Elementary, Dear Watson
Computers process enormous volumes of digital content. Much of this content is unstructured text that is created by we, the people. Computers have not been able to process our created content in the same way that humans do (or try to) - by parsing it for it's meaning. The pursuit of systems that can do this - interpret, process, and respond to unstructured, direct language requests, over a broad range of topics, has been a holy grail for artificial intelligence researchers, with considerable recent progress. In this pursuit, the classic test is called the Turing test, for Alan Turing's recognition that once it is not possible to distinguish whether a computer or a human is responding to input typed into a terminal, our place in the world will have changed.

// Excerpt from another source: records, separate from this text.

Computed values

[TASK] zinc germanium arsenide (space group #122), on the lattice of ZnGeP2: computed bandgap = 1.5 eV; vs experiment: unstrained ZnGeAs2 (I-42d): band gap = 1.15 eV
[SG4] Bi2S2Te (space group #139): computed bandgap = 0.0 eV
[HSE06] Ba2TiGeO6 (space group #225): computed bandgap = 4.2 eV
[HSE06] rocksalt titanium carbide (space group #225), +1.5% uniaxial strain along [110], other dimensions held: computed bandgap = 0.0 eV
[DD-r2SCANH] KCl2F (space group P4/mmm), on the lattice of RbCl2F: computed bandgap = 5.9 eV
[r2SCAN+SOC] GaAl2BP4 (space group #160), on the lattice of GaAl2BAs4: computed bandgap = 0.9 eV
[DD-RSH-CAM] Mg2AsPSe6 (space group #146): computed bandgap = 3.0 eV
[HSE06] BaPtSnGe2 (space group Fmm2): computed bandgap = 0.0 eV
[r2SCAN] Ce2N2Se (space group #164), -2% biaxial strain in the (0001) plane: computed bandgap = 1.0 eV
[r2SCAN] NaCuHgSnSSe3 (space group #1): computed bandgap = 0.2 eV
[HISS] PbCdTe2 (space group #156): computed bandgap = 1.0 eV
[r2SCAN+D3(BJ)] Ca2Cd3Se4Te (space group Cm): computed bandgap = 1.1 eV
[r2SCAN] PtPd2 (space group #164), +3% biaxial strain in the (0001) plane, other dimensions held: computed bandgap = 0.0 eV
[rMGGAC] CsKNaSb (space group #164), -4.5% uniaxial strain along [11-20]: computed bandgap = 1.2 eV
[DSH] MgCdO2 (space group I-42d): computed bandgap = 3.6 eV
[HSE06] silver aluminum telluride (space group #122), at 4 GPa: computed bandgap = 2.4 eV; vs experiment: AgAlTe2 (I-42d) at ambient pressure: band gap = 2.3 eV
[PBEsol] AuLi3 (space group Pm-3m): computed bandgap = 0.0 eV
[LDA] chalcopyrite cadmium germanium phosphide, -0.5% biaxial strain in the (001) plane: computed bandgap = 0.9 eV; vs experiment: unstrained CdGeP2 (I-42d): band gap = 1.8 eV
[r2SCAN+D3(BJ)-ATM] InSbSe3 (space group #36): computed bandgap = 0.5 eV; vs experiment: InSbSe3 (Pnma): band gap = 0.92 eV (optical measurement)
[HSE06] Mg4HgZnTe6 (space group #156), on the lattice of Cd4HgZnTe6: computed bandgap = 1.4 eV
[HSE06] BaTaNO2 (space group #99) (remark: doubtful: two programs disagree under PBEsol): computed bandgap = 2.6 eV; vs experiment: BaTaNO2 (perovskite, Pm-3m): optical gap = 1.9 eV (powder, from absorption onset wavelength, diffuse reflectance)
[HSE06] BeCu2BrCl3 (space group #8), -1.6% biaxial strain in the (010) plane: computed bandgap = 3.9 eV
[r2SCAN] Lu2NbVO8 (space group I-4): computed bandgap = 3.1 eV
[PBEsol] In4GaBP6 (space group C222): computed bandgap = 0.6 eV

IBM has not yet attempted to achieve this ultimate test in a general, referred manner, but has always pushed our state of the art in machine cognition. This is especially true in solving well formed problems like chess, in which Deep Blue, an IBM supercomputer, was pitted against Garry Kasparov and won. However, taking on something far less structured - like playing a game of Jeopardy, has been a much more daunting task.

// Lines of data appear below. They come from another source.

## C3H10N9NaO5 (Pc)
r²SCAN+rVV10 results
closest O–H contact distance: 0.97 Å
closest N–H contact distance: 1.04 Å
closest C–N contact distance: 1.29 Å
minimum N–N interatomic distance: 1.30 Å
closest Na–O contact distance: 2.30 Å

## calcium selenide CaSe (R3m)
r²SCAN+rVV10 results
closest Ca–Se contact distance: 2.93 Å

## Pd$_2$GeSb (P2$_1$/c)
DFT-r2SCAN results
closest Pd–Ge contact distance: 2.50 Å
closest Pd–Sb contact distance: 2.71 Å

## MgGeSiO$_5$ (C2/c)
DFT-r2SCAN results
closest Si–O contact distance: 1.63 Å
closest Ge–O contact distance: 1.80 Å
closest Mg–O contact distance: 1.94 Å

Simulation summary

At the VASP (PBEsol) level, WSe2, doped with 10^20.7 cm⁻³ Ta, grown at 900 °C with anion share 0.5 (remark: in holes, at the solubility limit) shows a log10 doping limit (cm⁻³) of 21.10.
At the PBEsol level, AlMgLaS4 [Ama2, orthorhombic] shows a calculated E_gap of 2.55 eV.
At the DFT code (r2SCAN) level, Sb in Si(001) (Δμ_H = −0.2 eV) shows an excess surface free energy per unit area of 0.520 J/m^2, a chemical potential Δμ at clearing of -1.06 eV, a distance to the nearest phase boundary of 0.032 eV and a segregation energy E_seg of -1.34 eV.
At the DFT code (r2SCAN, Freysoldt) level, O3c vacancy with Ta and Y neighbors in HfO2 under Δμ(O) = −2 eV shows a trap depth of the first electron of 1.85 eV, an optical trap depth of the first electron of 3.11 eV, an effective correlation energy U of 0.325 eV and an Eb of 0.559 eV.
At the HSE06 level, ⅓ H + ⅓ P + ⅓ SH on Si(111) at +0.5% strain shows an ionisation potential Ip of 5.44 eV and an electron affinity χs of 4.35 eV.
According to HSE06, DyTaO4 [P2/c] (remark: 4f levels left out) has a calculated E_gap of 5.69 eV.
At the r2SCAN+rVV10 level, the CuRaN(100) surface [P4_2/mmc, tetragonal] shows a work function Φ of 2.04 eV.
According to B3LYP-D3(BJ), methylbis(dimethylamino)(isopropylamino)stannane at 100 °C has a transition-state (TS) energy for the reaction on oxide of -0.70 eV and a surface reaction energy on oxide of -0.74 eV.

Designing a system that could square off against human competitors in a way that would allow the audience to transparently determine who the winner was with randomly selected questions is far more than a great public relations ploy. The computer and human contestants receive clues at the same time (though the computer receives the question as text, to avoid the difficult parsing problems of human speech). Like people, the computer must make judgments about how likely it is to have the correct answer, and trigger the buzzer when it thinks it has the answer. The demonstration serves as a useful benchmark of how well computers can understand complex information requirements, expressed in the form that humans do, in natural language questions and interactive dialog. Computers have to interpret and synthesize natural language text, then integrate and rapidly reason over the machine's available knowledge to deliver meaningful answers.

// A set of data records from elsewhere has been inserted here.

Computed values

K2Pd2CoS4 (space group Fmmm, #69)
functional: PBEsol
K0: 28 GPa

CoGe (space group R-3m)
functional: PET-OMat-S (machine-learned potential)
K0: 146 GPa

Ti2TaAlC2 (space group P-3m1, #164)
functional: PBEsol
K0: 187 GPa

Sn7SiC4Ge4 (space group Cm, #8)
functional: PET-MAD-S 1.6 (machine-learned potential)
K0: 83 GPa

Ca4Pd3PtIn2 (space group P1, #1)
functional: r2SCAN
K0: 67 GPa

Sc2Co3Pt (space group R-3m, #166)
functional: PBEsol
K0: 168 GPa

Mg4NiCu (space group P4/mcc, #124)
functional: MACE-MPA-0 (machine-learned potential)
K0: 54 GPa

Pt4TiPd3Si2Ge2 (space group I4mm, #107)
functional: PET-OMat-S (machine-learned potential)
K0: 156 GPa

Cd4HgSSe4 (space group Imm2, #44)
functional: PBEsol
K0: 54 GPa

ZnGa2S2Te2 (space group P1, #1)
functional: r2SCAN
K0: 43 GPa

GaAl3P3Bi (space group R3m, #160)
functional: r2SCAN
K0: 74 GPa

TaNb3Co2Si4 (space group C2, #5)
functional: PBEsol
remark: doubtful: it relaxed to a cell whose proportions differ from the given one's by over 8%
K0: 226 GPa

HfZrCl4Br4 (space group P2, #3)
functional: PET-MAD-S 1.6+D3(BJ) (machine-learned potential)
K0: 13 GPa

SrYCuS3 (space group P2_1/m, #11)
functional: SevenNet-l3i5 (machine-learned potential)
K0: 57 GPa

Cu3Ta2O8 (space group P-1, #2)
functional: r2SCAN
remark: not the ground state
K0: 126 GPa

Ta6W5Al (space group Immm, #71)
functional: PET-OMat-S (machine-learned potential)
K0: 226 GPa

A recent article in the New York Times describes the amazing effectiveness of this capabilty on subtle questions like:
- A ‘Green Acres’ star goes existential (& French) as the author of ‘The Fall' (Who is Eddie Albert Camus)
- This action flick starring Roy Scheider in a high-tech police helicopter was also briefly a TV series (Blue Thunder)
- The greyhound originated more than 5,000 years ago in this African country, where it was used to hunt gazelles (Egypt)
- Classic candy bar that’s a female Supreme Court justice (Baby Ruth GInsberg)
- He was presidentially pardoned on Sept. 8, 1974 (Nixon)
- In 1594 he took a job as a tax collector in Andalusia (Cervantes)
- In Poland, pick up somekalafjor if you crave this broccoli relative (cauliflower)
- This ‘insect’ of a gangster was a real-life hit man for Murder Incorporated in the 1930s & ’40s (Bugsy Siegel)
Watson may not yet quite be at Ken Jennings level, but with this progress, it is only a matter of time! The practical applications of this - fact-checking, free-form natural language inquiries, etc - are exciting, and a little unnerving. Are you ready for the living room television to ask you, 'What's wrong, Dave?'.